Overall the article has a lot of work needed to get up to GA standard.
I'm closing this review as a fail as it seems highly unlikely that it can be fixed within a reasonable timeframe. Please do renominate the article once you feel it is ready, and feel free to ping me if I can be of assistance in the effort or if you have questions. --Xover (talk) 19:23, 17 October 2015 (UTC)
Detailed points
[edit]- General issues
- (2b) The article relies overly much on online sources and on direct quotes from the sources. Given the excellent sources readily available in print (and often also online for students at educational institutions with subscriptions) there is no reason to use such sources: they are generally of poor quality in this field, and excessive quoting tends to lead to unreadable prose.
- Structure
- (2b) This entire section is uncited.
- Terms should generally only be wikilinked on first use, and certainly when in close proximity. Since Shakespearean sonnet and English sonnet both lead to the same article, both should not be wikilinked.

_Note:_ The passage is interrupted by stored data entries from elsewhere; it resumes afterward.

Mn2V2O7 (C2/c)

Mn2V2O7 was modelled from Cu2V2O7 (C2/c) by replacing Cu by Ni, then replacing Ni by Mn.

r2SCAN: meta-GGA DFT, gave the structure
HSE06: hybrid DFT, at the r2SCAN geometry
PBEsol: plane-wave DFT, relaxed for itself

Computing times, on virtual CPUs of a shared AMD EPYC server
Method | k-points | One run
r2SCAN | 7×7×4 | 2.6 min on 4 CPUs
PBEsol | 7×7×4 | 2.8 min on 2 CPUs
r2SCAN (second run) | 7×7×4 | 80 s on 4 CPUs
HSE12s | 7×7×4 | 2.3 min on 16 CPUs
HSE06 | 7×7×4 | 3.8 min on 16 CPUs
PBEsol+DMFT (w2dynamics) | 6×6×4 | not given
One run is the wall time to compute the 22-atom cell from scratch, at fixed geometry with those k-points, plus any analysis of its bands, orbitals and charges, which differs between methods. DMFT's k-points and times are for primitive cells, which can have fewer atoms, and one run covers its bands and all the iterations of its loop.

The formation energy's elemental references include antiferromagnetic fcc Mn. Bulk Mn2V2O7 was computed with parallel spins. At its relaxed geometry under PBEsol, one antiparallel start ends within 15 meV per magnetic atom, so the true order is left open.

Property | Method and value
Band gap (eV) | r2SCAN gives 0.79, HSE06 gives 1.98, PBEsol gives 0.30
Formation energy (eV/atom) | r2SCAN gives −2.419, PBEsol gives −2.079
Spin moment per atom (μB) | r2SCAN gives 0.91, HSE06 gives 0.91, PBEsol gives 0.91
Volume per atom (Å³) | r2SCAN gives 13.57, PBEsol gives 13.41

In r2SCAN the valence edge is mainly Mn d and O p; the conduction edge is mainly V d and O p. The machine-learned potential PET-OMat-S disagrees on the volume per atom, giving 14.94 Å³. Dynamical mean-field theory (PBEsol+DMFT in w2dynamics; U = 6.8 eV and J = 0.76 eV on Mn d; U = 5.8 eV and J = 0.64 eV on V d; a static U of 8 eV on O p) describes the paramagnet at 600 K. Such results depend on U and J, and a gap is typically 0.6 eV off. The paramagnet is an insulator, whose states are 66% V and Mn d just below the gap and 82% just above. It has a gap of about 2.1 eV and unscreened d moments of up to 4.8 μB.

A sample of this composition has been made, with a cell that fits C2/m (quoted by Ninova et al., 2020).

At 0 K, the machine-learned potential PET-OMat-S finds no imaginary vibration at the zone centre.

data_Mn2V2O7
_symmetry_space_group_name_H-M 'C2/c'
_symmetry_Int_Tables_number 15
_cell_length_a 7.42
_cell_length_b 8.457
_cell_length_c 10.143
_cell_angle_alpha 90
_cell_angle_beta 110.3
_cell_angle_gamma 90
loop_
_atom_site_label
_atom_site_fract_x
_atom_site_fract_y
_atom_site_fract_z
O1 0 0.0564 0.75
O2 0.2582 0.3434 0.3959
O3 0.1604 0.1619 0.1141
O4 0.1034 0.5134 0.1385
V1 0.2041 0.0062 0.7062
Mn1 0.0423 0.3192 0.4828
Tetragonal BaLaO from first principles

The starting structure is a calculated one from the Alexandria database (agm001006545).

The geometry is from r2SCAN (VASP, 520 eV cutoff) under symmetry constraints. Single-point runs followed with the hybrid HSE06 (VASP). Values from PBEsol (Quantum ESPRESSO) and the machine-learned potential MACE-MPA-0 follow a separate relaxation.

Computing times, on virtual CPUs of a shared Intel Xeon server
Method | k-points | One run
r2SCAN (VASP) | 10×10×3 | not given
PBEsol (Quantum ESPRESSO) | 10×10×3 | 3.8 min on 8 CPUs
LAK (VASP) | 10×10×3 | not given
HSE06 (VASP) | 10×10×4 | not given
MACE-MPA-0 | n/a | under 1 s on 1 CPU
One run is the wall time to compute the 6-atom cell from scratch, at fixed geometry with those k-points, plus any analysis of its bands, orbitals and charges, which differs between methods. HSE06 (VASP) takes its exact exchange from every second k-point along each axis.

HSE06 tends to make a metal's bands too wide and its moments too large, so a GGA is often nearer to measurement. The density of states is a broadened average over interpolated bands, and can be 20% or more from the value at the Fermi level itself.

The crystal is tetragonal, P4/nmm (No. 129, origin choice 1), with a = 4.201 Å, c = 13.656 Å. Its sites are O 2a (0, 0, 0); Ba 2c (1/2, 0, 0.3597); La 2c (0, 1/2, 0.0830).

Property | r2SCAN | HSE06 | PBEsol | MACE-MPA-0
Formation energy (eV/atom) | −2.033 | n/a | −1.852 | −1.955
Volume per atom (Å³) | 40.16 | n/a | 36.51 | 37.99
Bulk modulus (GPa) | n/a | n/a | n/a | 21
Density of states at E_F (states/eV per atom) | 1.16 | 0.80 | 1.50 | n/a

It has no band gap in r2SCAN, and the states at the Fermi level are mainly La d and Ba d. It has none in HSE06 either. r2SCAN in the program GPAW has no result, as it didn't converge within the allowed steps. Local-orbital AM05 in the program SIESTA has no result, as its relaxation didn't settle in 14 steps.

At 0 K, MACE-MPA-0 finds it unstable, with imaginary vibration in a supercell of 24 atoms (down to 32i cm⁻¹).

- (1a) There's also a comma missing after "English sonnet".
- The prose in this section is fairly clipped and staccato. Some copy editing to flow better would be an advantage.

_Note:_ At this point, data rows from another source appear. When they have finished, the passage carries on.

Trigonal Ba3ZrSn2O9 from first principles

This crystal was built from Pb3ZrTi2O9 (P-3m1; itself made from PbTiO3 by substitution) by replacing Ti by Sn, then replacing Pb by Sr, then replacing Sr by Ba.

We optimised the atoms and lattice with plane-wave PBE, keeping the symmetry. We then ran the hybrid PBE0 on the result. For comparison we relaxed it with the machine-learned potential SevenNet-l3i5.

Computing times, on virtual CPUs of a shared Intel Xeon (Granite Rapids) server
Method | k-points | One run
PBE | 5×5×4 | 31 s on 1 CPU
r2SCAN | 5×5×4 | 60 s on 1 CPU
PBE0 | 3×3×2 | 99 s on 2 CPUs
SevenNet-l3i5 | n/a | 1 s on 1 CPU
One run is the wall time to compute the 15-atom cell from scratch, at fixed geometry with those k-points, plus any analysis of its bands, orbitals and charges, which differs between methods.

The crystal is trigonal (P-3m1). Its primitive cell in extended XYZ format, in Å:
15
Lattice="5.9265 0 0 -2.9633 5.1325 0 0 0 7.2606" pbc="T T T"
O 1.478 4.275 2.415
O 0 1.715 2.415
O 4.441 0.857 4.846
O -1.482 2.566 0
O 2.963 0 0
O -1.478 4.275 2.415
O 1.485 0.857 4.846
O 2.963 3.418 4.846
O 1.482 2.566 0
Sn 0 3.422 1.215
Sn 2.963 1.711 6.045
Zr 0 0 3.63
Ba 2.963 1.711 2.39
Ba 0 0 0
Ba 0 3.422 4.871

Zr has 6 O at 2.10 Å; Sn has 6 O at 2.09 to 2.10 Å.

Property | PBE | PBE0 | SevenNet-l3i5
Band gap (eV) | 2.49 | 4.84 | n/a
Formation energy (eV/atom) | −2.559 | n/a | −2.552
Volume per atom (Å³) | 14.72 | n/a | 14.89
Bulk modulus (GPa) | 140 | n/a | 145
Harmonic-mean electron mass (m_e) | 0.317 | n/a | n/a
Shear modulus (GPa) | 88 | n/a | 89

In PBE the gap is indirect; the valence edge is mainly O p.

At 0 K, PBE finds no imaginary vibration at the zone centre.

Trigonal Co3Pd2Pt3 from first principles

This crystal was derived from Co3Pd2Ni3 (P3m1; itself made from Ni by substitution) by replacing Ni by Pt.

PBEsol: plane-wave DFT (our DFT code), gave the structure
HSE06: hybrid DFT (our DFT code), at the PBEsol geometry
MACE-MPA-0: machine-learned potential, relaxed for itself
r2SCAN: meta-GGA DFT (VASP), at the PBEsol geometry

Computing times, on virtual CPUs of a shared AMD EPYC server
Method | k-points | One run
PBEsol (our DFT code) | 16×16×2 | 1.7 min on 1 CPU
r2SCAN (VASP) | 16×16×2 | not given
TM (VASP) | 16×16×2 | not given
HSE03 (our DFT code) | 13×13×2 | 1.9 min on 12 CPUs
HSE06 (our DFT code) | 13×13×2 | 2.7 min on 12 CPUs
MACE-MPA-0 | n/a | under 1 s on 1 CPU
PBEsol+DMFT (w2dynamics) | 16×16×2 | not given
One run is the wall time to compute the 8-atom cell from scratch, at fixed geometry with those k-points, plus any analysis of its bands, orbitals and charges, which differs between methods. DMFT's k-points and times are for primitive cells, which can have fewer atoms, and one run covers its bands and all the iterations of its loop.

HSE06 tends to make a metal's bands too wide and its moments too large, so a GGA is often nearer to measurement. The density of states is a broadened average over interpolated bands, and can be 20% or more from the value at the Fermi level itself. Bulk Co3Pd2Pt3 was computed with parallel spins. At its relaxed geometry under PBEsol, the lower of two antiparallel starts ends within 15 meV per magnetic atom, so the true order is left open.

Property | Method and value
Spin moment per atom (μB) | PBEsol gives 0.93, HSE06 gives 1.02, r2SCAN gives 0.97
Volume per atom (Å³) | PBEsol gives 13.49, MACE-MPA-0 gives 14.17
Bulk modulus (GPa) | MACE-MPA-0 gives 201
Density of states at E_F (states/eV per atom) | PBEsol gives 1.04, HSE06 gives 0.52, r2SCAN gives 0.90

It has no band gap in PBEsol, and the states at the Fermi level are mainly Co d and Pt d. It has none in HSE03 or HSE06 either. Dynamical mean-field theory (PBEsol+DMFT in w2dynamics; U = 7.3 eV and J = 0.88 eV on Co d; U = 5.1 eV and J = 0.7 eV on Pd d) describes the paramagnet at 600 K. Such results depend on U and J. The paramagnet is a metal whose quasiparticles are damped, so its mass enhancement is rough. It has a mass enhancement of 3.5 and unscreened d moments of up to 1.6 μB.

At 0 K, MACE-MPA-0 finds no imaginary vibration at the zone centre.

The crystal is trigonal, P3m1 (No. 156), with a = 2.693 Å, c = 17.191 Å. Its sites are Co 1a (0, 0, 0.0633), 1a (0, 0, 0.3054), 1a (0, 0, 0.8191); Pt 1b (1/3, 2/3, 0.4250), 1b (1/3, 2/3, 0.6994), 1b (1/3, 2/3, 0.9415); Pd 1b (1/3, 2/3, 0.1842), 1a (0, 0, 0.5622).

- (1a) "The point that the sonnet turns …" Surely this should be "at which [the sonnet turns]" or some such.
- (1a,2b) "… usually the ninth line …" The eight, or between the eight and ninth, surely; and are we talking about Petrarchan or Shakespearean sonnets in this sentence?
- (1a) "… in the poem an is known …" and
- Modern Translation
- (2b) This entire section is copied verbatim from the cited source and hence a copyright violation. The entirety of it will have to be removed and rewritten from scratch.

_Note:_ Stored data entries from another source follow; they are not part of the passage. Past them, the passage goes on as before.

PtAuBi2 (P-3m1)

The starting structure is a calculated one from the Open Quantum Materials Database.

The geometry is from r2SCAN (VASP, 450 eV cutoff) under symmetry constraints. Single-point runs followed with RPA@r2SCAN (VASP). Values from the hybrid HSE06 (VASP) and PBEsol (VASP) follow a separate relaxation.

Computing times, on virtual CPUs of a shared Intel Xeon server
Method | k-points | One run
r2SCAN (VASP) | 10×10×7 | not given
r2SCAN (GPAW) | 10×10×7 | 2.4 min on 6 CPUs
PBEsol (VASP) | 10×10×7 | not given
rMS-RPBEl (VASP) | 10×10×7 | not given
MS2 (VASP) | 10×10×7 | not given
HSE06 (VASP) | 8×8×6 | not given
RPA@r2SCAN (VASP) | n/a | not given
One run is the wall time to compute the 4-atom cell from scratch, at fixed geometry with those k-points, plus any analysis of its bands, orbitals and charges, which differs between methods. HSE06 (VASP) takes its exact exchange from every second k-point along each axis. The RPA's time for a cell covers about twenty starts of its program, on the primitive cell and several k-meshes, which count as one run.

The RPA's numerical error is about 5 meV per atom in a crystal with a clear gap and 15 in one without, or at times three times that, so it doesn't resolve smaller differences. The Fermi velocity is from interpolated bands, which at times puts it 10 to 20% too low. HSE06 tends to make a metal's bands too wide and its moments too large, so a GGA is often nearer to measurement. The density of states is a broadened average over interpolated bands, and can be 20% or more from the value at the Fermi level itself.

The crystal is trigonal (P-3m1). Its primitive cell in POSCAR format:
PtAuBi2
1.0
4.4968 0 0
-2.2484 3.8943 0
0 0 5.605
Pt Au Bi
1 1 2
Direct
0 0 0
0 0 0.5
0.3333 0.6667 0.2195
0.6667 0.3333 0.7805

At 0 K, PBEsol finds no imaginary vibration at the zone centre.

Property | r2SCAN | HSE06 | PBEsol | RPA@r2SCAN
Formation energy (eV/atom) | −0.174 | −0.246 | −0.183 | −0.163
Volume per atom (Å³) | 24.54 | 24.35 | 23.92 | n/a
Density of states at E_F (states/eV per atom) | 0.43 | 0.33 | 0.45 | n/a
Highest phonon at Γ (cm⁻¹) | n/a | n/a | 159 | n/a
Mean Fermi velocity (10⁵ m/s) | 6.8 | 8.3 | 6.5 | n/a

It has no band gap in r2SCAN, and the states at the Fermi level are mainly Bi p and Pt d. It has none in HSE06 either.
Crystal record: Pd4TeSe3S4 (P1)

This crystal was built from PdSeS (Pca21; itself made from PdSe2 by substitution) by replacing 25% of the Se by Te in an ordered pattern.

Structure relaxed by PBEsol in the program VASP.

Computing times, on virtual CPUs of a shared server
Method | k-points | One run
PBEsol (VASP) | 4×5×4 | 3.5 min on 2 CPUs
One run is the wall time to compute the 12-atom cell from scratch, at fixed geometry with those k-points, plus any analysis of its bands, orbitals and charges, which differs between methods.

The formation energy's elemental references include the S8 molecule.

Property | PBEsol
Formation energy (eV/atom) | −0.288
Volume per atom (Å³) | 20.16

- (2b) Additionally, the cited source is a promotional website favouring the fringe theory known as the Oxfordian theory and hence not a reliable source.
- Synopsis
- (1a) "There are many theories to the identity of the young man." "… as to …" perhaps?
- (1a) "There are many theories to the identity of the young man." More commonly referred to as the Fair Youth?
- (1a,2b,2c) The rest of this paragraph is adopted wholesale from the cited source, which as above is a fringe publication and not a reliable source. In short, it is patent nonsense.
- The remaining paragraph appears to be a series of copied quotes from cited sources of varying quality (mostly williamshakespeare-sonnets.com, which, while not poor per se, is an odd choice considering the better sources readily available in forms less convenient for copy and paste). In any case, since the majority of the paragraph consists of thrown-together quotes, I'm unable to follow along and extract any kind of meaning from it.